Payments look simple from the product surface.
A customer pays. The UI says success. The order moves forward.
Under the hood, though, the money and the system state do not move in a single atomic transaction. A payment gateway authorizes. A bank settles later. A webhook arrives out of order. A refund partially completes. A chargeback appears days later. Your internal ledger may say one thing while the gateway report says another.
That gap is where reconciliation lives.
If reconciliation is weak, finance loses trust in engineering, support cannot explain missing money, settlement mismatches pile up, and month-end close turns into a war room. If reconciliation is strong, teams can answer hard questions quickly:
- Which successful orders never settled?
- Which refunds were recorded internally but never processed by the PSP?
- Which chargebacks were received but not applied to the customer account?
- Which transactions are still pending because one event is late, not because money is missing?
This guide designs a production payment reconciliation engine.
Problem Statement
Build a reconciliation platform for an online payments business.

■ ■ ■

> _WORK INSTRUCTIONS_
Using the text on payment reconciliation, give short answers to the following:
(a) What does the UI say after a customer pays?
(b) What does month-end close turn into if reconciliation is weak?
(c) For what kind of business is the reconciliation platform to be built?

■ ■ ■

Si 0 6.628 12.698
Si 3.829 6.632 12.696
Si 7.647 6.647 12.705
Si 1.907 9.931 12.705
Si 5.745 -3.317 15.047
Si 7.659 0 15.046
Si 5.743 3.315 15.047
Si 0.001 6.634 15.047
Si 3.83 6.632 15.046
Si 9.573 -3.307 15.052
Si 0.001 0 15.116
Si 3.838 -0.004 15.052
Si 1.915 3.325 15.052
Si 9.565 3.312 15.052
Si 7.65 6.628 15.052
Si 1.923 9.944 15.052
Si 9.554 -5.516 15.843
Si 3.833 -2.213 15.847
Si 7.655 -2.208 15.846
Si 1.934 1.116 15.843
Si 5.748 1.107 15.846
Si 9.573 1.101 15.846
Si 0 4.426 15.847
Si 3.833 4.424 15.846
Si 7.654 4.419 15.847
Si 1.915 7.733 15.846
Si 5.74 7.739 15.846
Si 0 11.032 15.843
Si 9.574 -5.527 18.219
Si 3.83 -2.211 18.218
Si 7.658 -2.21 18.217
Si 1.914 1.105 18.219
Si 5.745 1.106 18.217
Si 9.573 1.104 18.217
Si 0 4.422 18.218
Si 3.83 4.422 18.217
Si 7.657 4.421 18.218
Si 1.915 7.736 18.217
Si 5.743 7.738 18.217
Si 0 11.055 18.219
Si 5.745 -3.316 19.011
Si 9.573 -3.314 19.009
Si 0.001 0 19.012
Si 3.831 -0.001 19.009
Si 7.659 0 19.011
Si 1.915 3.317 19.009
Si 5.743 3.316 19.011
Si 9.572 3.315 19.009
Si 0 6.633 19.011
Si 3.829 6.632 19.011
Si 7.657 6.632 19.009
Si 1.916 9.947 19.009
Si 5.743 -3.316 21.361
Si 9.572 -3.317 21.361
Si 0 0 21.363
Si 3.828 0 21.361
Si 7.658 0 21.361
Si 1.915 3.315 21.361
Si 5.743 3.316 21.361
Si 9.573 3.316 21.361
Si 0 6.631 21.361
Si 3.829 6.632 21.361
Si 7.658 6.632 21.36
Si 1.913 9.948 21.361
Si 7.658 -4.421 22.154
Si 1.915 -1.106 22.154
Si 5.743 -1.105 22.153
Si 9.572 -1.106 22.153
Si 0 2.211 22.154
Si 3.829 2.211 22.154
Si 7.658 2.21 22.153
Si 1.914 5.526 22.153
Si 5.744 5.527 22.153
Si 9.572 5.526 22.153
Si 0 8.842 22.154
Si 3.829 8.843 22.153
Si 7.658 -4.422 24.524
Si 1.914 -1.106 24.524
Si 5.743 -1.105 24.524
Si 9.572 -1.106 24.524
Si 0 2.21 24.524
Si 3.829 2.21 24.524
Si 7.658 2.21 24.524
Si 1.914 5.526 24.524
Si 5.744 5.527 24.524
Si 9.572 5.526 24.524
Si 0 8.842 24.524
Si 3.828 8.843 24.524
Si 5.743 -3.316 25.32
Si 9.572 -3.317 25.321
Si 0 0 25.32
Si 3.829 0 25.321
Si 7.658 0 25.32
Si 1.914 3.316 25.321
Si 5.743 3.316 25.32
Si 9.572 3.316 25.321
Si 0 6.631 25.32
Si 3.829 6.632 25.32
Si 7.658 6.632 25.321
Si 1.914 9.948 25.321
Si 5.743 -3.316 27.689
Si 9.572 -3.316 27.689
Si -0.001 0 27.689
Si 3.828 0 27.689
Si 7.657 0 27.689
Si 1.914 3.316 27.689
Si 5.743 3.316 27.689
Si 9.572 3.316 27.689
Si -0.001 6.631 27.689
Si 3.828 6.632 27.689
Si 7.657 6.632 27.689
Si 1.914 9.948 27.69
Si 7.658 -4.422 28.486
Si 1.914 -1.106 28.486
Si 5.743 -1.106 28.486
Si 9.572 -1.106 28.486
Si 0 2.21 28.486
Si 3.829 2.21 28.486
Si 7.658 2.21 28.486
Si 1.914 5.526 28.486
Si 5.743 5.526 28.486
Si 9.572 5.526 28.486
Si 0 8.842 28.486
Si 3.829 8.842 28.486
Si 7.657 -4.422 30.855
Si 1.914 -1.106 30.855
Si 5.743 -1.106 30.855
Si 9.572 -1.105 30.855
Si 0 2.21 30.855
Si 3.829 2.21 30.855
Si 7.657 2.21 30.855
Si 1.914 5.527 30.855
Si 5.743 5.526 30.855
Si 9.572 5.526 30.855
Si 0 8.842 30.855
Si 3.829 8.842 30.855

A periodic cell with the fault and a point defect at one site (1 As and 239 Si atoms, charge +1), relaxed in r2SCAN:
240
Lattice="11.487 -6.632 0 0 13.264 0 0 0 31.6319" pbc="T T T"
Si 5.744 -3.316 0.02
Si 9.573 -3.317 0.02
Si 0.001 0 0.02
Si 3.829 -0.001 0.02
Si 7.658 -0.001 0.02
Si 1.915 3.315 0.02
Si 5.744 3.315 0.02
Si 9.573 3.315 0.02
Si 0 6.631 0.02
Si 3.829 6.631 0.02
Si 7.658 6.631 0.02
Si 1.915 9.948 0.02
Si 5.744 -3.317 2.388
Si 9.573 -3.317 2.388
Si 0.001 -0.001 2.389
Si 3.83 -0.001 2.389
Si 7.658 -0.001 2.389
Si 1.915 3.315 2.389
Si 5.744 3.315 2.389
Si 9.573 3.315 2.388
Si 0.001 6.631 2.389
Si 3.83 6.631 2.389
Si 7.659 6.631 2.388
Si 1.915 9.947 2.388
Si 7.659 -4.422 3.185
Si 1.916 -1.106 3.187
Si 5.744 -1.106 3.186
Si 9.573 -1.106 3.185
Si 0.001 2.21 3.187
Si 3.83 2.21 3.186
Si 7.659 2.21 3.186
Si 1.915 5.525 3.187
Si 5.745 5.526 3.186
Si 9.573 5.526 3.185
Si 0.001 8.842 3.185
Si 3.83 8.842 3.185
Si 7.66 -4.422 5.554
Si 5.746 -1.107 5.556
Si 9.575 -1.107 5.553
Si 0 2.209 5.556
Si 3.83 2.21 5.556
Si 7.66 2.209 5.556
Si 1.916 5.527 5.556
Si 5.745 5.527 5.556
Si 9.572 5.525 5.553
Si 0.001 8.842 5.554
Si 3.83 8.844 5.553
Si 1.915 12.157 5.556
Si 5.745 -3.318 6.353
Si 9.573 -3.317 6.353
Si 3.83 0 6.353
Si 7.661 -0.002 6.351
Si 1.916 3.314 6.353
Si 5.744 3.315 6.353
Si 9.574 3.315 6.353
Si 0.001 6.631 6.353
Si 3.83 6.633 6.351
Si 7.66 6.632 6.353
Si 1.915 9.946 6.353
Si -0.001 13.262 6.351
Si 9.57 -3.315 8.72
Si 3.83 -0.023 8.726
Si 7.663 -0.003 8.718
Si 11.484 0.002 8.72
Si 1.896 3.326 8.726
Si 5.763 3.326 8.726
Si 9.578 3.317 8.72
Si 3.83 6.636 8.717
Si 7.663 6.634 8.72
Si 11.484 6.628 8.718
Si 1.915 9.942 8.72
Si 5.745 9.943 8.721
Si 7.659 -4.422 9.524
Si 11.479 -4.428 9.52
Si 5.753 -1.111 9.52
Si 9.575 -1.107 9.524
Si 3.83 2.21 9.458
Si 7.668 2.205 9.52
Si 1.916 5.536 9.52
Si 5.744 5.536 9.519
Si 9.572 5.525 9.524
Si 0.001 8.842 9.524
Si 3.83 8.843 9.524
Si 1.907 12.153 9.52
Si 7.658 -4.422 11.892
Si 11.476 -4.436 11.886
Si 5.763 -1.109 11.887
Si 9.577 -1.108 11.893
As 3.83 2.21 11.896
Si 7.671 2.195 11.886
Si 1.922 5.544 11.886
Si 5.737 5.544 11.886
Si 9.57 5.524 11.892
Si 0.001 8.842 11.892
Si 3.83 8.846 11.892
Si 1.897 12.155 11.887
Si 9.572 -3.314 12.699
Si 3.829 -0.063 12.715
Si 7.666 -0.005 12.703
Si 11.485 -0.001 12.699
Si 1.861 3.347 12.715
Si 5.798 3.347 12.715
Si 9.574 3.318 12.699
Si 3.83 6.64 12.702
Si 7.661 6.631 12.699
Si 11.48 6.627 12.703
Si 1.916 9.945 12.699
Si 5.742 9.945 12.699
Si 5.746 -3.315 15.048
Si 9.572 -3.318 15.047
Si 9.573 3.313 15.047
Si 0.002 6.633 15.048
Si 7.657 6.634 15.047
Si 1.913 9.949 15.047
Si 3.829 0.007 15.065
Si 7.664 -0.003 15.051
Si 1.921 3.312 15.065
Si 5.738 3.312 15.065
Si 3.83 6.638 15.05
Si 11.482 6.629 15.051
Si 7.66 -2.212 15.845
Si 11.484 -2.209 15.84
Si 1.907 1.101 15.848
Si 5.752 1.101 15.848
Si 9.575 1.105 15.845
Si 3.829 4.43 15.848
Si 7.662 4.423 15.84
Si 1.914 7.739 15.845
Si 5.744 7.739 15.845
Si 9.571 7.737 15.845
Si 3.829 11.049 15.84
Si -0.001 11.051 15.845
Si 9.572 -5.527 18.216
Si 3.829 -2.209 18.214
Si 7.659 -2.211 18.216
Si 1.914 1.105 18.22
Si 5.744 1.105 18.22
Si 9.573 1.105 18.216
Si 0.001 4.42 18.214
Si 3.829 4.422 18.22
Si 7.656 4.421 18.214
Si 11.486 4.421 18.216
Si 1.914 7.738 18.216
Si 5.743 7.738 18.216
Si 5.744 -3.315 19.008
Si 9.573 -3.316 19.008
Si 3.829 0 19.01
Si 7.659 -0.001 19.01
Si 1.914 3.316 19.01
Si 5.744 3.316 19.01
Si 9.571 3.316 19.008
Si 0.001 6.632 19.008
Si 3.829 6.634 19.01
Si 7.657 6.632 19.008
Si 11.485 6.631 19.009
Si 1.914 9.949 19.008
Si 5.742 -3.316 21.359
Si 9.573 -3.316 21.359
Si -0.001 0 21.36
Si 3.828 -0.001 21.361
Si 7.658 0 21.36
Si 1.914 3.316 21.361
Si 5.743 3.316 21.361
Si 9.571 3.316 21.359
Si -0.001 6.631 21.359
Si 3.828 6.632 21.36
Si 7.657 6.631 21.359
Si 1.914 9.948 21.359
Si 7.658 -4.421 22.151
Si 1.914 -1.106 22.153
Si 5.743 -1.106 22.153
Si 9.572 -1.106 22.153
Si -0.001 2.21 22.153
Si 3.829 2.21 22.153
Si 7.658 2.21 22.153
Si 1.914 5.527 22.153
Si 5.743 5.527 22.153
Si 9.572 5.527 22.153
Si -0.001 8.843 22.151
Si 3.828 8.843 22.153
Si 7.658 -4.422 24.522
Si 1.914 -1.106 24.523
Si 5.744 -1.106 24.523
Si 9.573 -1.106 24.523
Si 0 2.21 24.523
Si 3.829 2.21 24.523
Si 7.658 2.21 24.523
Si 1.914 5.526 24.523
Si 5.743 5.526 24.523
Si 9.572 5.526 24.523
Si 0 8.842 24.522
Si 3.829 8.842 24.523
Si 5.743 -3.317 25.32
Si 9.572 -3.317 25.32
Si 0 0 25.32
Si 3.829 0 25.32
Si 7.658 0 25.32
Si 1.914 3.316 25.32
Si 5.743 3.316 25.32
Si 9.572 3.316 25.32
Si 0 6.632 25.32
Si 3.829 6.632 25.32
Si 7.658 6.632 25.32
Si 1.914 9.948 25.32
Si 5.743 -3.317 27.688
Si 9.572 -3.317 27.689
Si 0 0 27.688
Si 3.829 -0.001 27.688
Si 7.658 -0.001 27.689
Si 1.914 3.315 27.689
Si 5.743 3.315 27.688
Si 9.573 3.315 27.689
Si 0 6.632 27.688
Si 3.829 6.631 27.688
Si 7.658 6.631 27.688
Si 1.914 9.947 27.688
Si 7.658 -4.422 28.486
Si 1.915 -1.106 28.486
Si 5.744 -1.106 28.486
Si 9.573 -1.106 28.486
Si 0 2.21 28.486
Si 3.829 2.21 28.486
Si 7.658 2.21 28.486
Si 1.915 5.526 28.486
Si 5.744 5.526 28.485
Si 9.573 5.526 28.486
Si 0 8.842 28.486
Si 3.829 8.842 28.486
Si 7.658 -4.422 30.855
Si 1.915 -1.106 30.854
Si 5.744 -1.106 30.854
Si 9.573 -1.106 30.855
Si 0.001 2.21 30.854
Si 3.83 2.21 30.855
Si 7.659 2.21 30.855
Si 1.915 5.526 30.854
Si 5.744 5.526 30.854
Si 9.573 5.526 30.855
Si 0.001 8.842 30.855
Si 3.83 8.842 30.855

■ ■ ■

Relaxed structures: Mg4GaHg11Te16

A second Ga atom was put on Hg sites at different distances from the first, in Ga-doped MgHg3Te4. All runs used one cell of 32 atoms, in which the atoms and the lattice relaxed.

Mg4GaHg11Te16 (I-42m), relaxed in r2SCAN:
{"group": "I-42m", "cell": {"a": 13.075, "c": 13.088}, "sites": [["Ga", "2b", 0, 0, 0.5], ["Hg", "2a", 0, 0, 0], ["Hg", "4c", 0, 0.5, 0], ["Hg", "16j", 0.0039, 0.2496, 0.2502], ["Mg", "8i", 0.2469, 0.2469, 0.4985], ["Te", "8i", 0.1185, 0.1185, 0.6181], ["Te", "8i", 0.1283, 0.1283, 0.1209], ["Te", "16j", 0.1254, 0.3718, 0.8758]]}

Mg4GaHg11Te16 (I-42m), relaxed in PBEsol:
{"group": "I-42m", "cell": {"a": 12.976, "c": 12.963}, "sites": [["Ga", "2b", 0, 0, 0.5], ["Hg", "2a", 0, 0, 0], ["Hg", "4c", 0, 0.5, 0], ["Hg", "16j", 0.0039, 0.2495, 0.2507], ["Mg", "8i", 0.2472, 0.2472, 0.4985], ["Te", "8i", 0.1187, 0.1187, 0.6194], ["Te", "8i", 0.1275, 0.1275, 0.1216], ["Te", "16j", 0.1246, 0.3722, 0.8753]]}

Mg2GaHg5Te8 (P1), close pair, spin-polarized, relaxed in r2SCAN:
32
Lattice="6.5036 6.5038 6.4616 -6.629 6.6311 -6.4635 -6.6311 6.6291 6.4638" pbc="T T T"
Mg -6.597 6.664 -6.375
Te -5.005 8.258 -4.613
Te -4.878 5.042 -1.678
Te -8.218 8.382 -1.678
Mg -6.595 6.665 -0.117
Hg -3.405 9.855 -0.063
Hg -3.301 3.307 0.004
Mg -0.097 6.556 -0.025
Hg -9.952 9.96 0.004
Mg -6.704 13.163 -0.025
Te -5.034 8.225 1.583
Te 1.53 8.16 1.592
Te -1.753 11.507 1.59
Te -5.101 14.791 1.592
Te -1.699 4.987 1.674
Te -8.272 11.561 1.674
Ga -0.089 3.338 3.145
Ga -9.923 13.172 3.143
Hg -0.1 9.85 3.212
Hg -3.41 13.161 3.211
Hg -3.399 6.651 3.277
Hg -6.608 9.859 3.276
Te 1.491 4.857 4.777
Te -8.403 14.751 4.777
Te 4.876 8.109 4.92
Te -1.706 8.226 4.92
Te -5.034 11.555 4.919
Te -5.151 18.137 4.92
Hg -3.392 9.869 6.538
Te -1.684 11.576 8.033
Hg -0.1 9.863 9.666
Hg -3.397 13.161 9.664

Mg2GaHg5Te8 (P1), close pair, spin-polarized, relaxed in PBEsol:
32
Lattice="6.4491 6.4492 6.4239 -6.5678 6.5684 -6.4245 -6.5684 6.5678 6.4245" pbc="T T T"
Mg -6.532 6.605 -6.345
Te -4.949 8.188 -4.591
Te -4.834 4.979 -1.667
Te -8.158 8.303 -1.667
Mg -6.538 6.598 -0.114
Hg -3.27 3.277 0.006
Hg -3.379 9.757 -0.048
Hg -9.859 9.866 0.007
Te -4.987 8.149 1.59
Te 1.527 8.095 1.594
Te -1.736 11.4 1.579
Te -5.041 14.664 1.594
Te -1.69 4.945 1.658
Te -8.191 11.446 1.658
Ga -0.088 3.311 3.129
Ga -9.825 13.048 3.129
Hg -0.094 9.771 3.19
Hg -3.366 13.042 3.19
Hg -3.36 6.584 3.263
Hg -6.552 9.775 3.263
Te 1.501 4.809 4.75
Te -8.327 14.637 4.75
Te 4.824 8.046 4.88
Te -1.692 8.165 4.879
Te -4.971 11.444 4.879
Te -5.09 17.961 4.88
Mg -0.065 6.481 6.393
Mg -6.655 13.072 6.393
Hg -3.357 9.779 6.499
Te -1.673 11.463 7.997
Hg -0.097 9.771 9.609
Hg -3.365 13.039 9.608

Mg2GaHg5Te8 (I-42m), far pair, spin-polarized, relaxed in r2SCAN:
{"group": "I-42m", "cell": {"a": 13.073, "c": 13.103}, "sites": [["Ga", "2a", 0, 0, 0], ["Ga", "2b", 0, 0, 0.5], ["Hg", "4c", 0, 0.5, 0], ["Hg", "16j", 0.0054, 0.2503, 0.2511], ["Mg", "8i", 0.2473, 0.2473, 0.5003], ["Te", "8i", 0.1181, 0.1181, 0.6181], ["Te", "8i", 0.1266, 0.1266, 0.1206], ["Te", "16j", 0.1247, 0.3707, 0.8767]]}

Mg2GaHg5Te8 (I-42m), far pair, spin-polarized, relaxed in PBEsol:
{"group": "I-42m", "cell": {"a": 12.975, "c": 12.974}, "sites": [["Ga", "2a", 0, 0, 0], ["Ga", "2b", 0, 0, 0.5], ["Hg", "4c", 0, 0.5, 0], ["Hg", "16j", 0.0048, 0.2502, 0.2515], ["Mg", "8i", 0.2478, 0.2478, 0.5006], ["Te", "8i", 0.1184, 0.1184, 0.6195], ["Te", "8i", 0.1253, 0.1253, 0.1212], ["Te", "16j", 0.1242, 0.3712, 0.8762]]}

■ ■ ■

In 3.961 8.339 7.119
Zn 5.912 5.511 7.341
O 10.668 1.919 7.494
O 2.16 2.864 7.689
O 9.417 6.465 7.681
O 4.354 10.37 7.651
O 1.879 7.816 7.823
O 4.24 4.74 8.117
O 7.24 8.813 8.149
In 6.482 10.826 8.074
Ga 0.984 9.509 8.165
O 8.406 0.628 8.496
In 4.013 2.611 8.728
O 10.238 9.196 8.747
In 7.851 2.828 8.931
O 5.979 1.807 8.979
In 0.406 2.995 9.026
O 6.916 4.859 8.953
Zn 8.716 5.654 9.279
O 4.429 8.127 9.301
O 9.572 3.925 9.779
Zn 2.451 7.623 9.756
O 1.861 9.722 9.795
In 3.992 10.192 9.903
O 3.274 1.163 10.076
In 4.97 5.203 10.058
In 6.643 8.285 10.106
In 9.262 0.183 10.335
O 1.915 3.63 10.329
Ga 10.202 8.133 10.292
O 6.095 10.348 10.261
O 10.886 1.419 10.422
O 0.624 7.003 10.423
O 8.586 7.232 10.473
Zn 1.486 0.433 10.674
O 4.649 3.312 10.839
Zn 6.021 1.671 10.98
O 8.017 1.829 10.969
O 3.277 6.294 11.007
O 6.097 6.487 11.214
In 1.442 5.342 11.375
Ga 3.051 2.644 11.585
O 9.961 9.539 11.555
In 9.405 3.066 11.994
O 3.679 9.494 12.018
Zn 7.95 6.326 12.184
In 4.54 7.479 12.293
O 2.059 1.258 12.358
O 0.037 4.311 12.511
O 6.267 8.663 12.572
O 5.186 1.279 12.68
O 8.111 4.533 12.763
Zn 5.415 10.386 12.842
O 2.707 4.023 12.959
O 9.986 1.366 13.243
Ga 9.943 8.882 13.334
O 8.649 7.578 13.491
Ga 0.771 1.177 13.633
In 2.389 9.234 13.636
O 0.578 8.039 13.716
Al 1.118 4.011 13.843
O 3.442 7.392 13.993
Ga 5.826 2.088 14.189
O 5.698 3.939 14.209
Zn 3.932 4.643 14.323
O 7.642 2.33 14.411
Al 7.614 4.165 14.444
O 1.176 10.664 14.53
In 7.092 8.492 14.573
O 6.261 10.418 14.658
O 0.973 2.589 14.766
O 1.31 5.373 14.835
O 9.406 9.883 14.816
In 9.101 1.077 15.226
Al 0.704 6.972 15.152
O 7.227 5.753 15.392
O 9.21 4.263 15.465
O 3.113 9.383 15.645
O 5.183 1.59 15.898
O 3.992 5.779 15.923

■ ■ ■

> _EXPECTED ANSWER_
(a) Success
(b) A war room
(c) An online payments business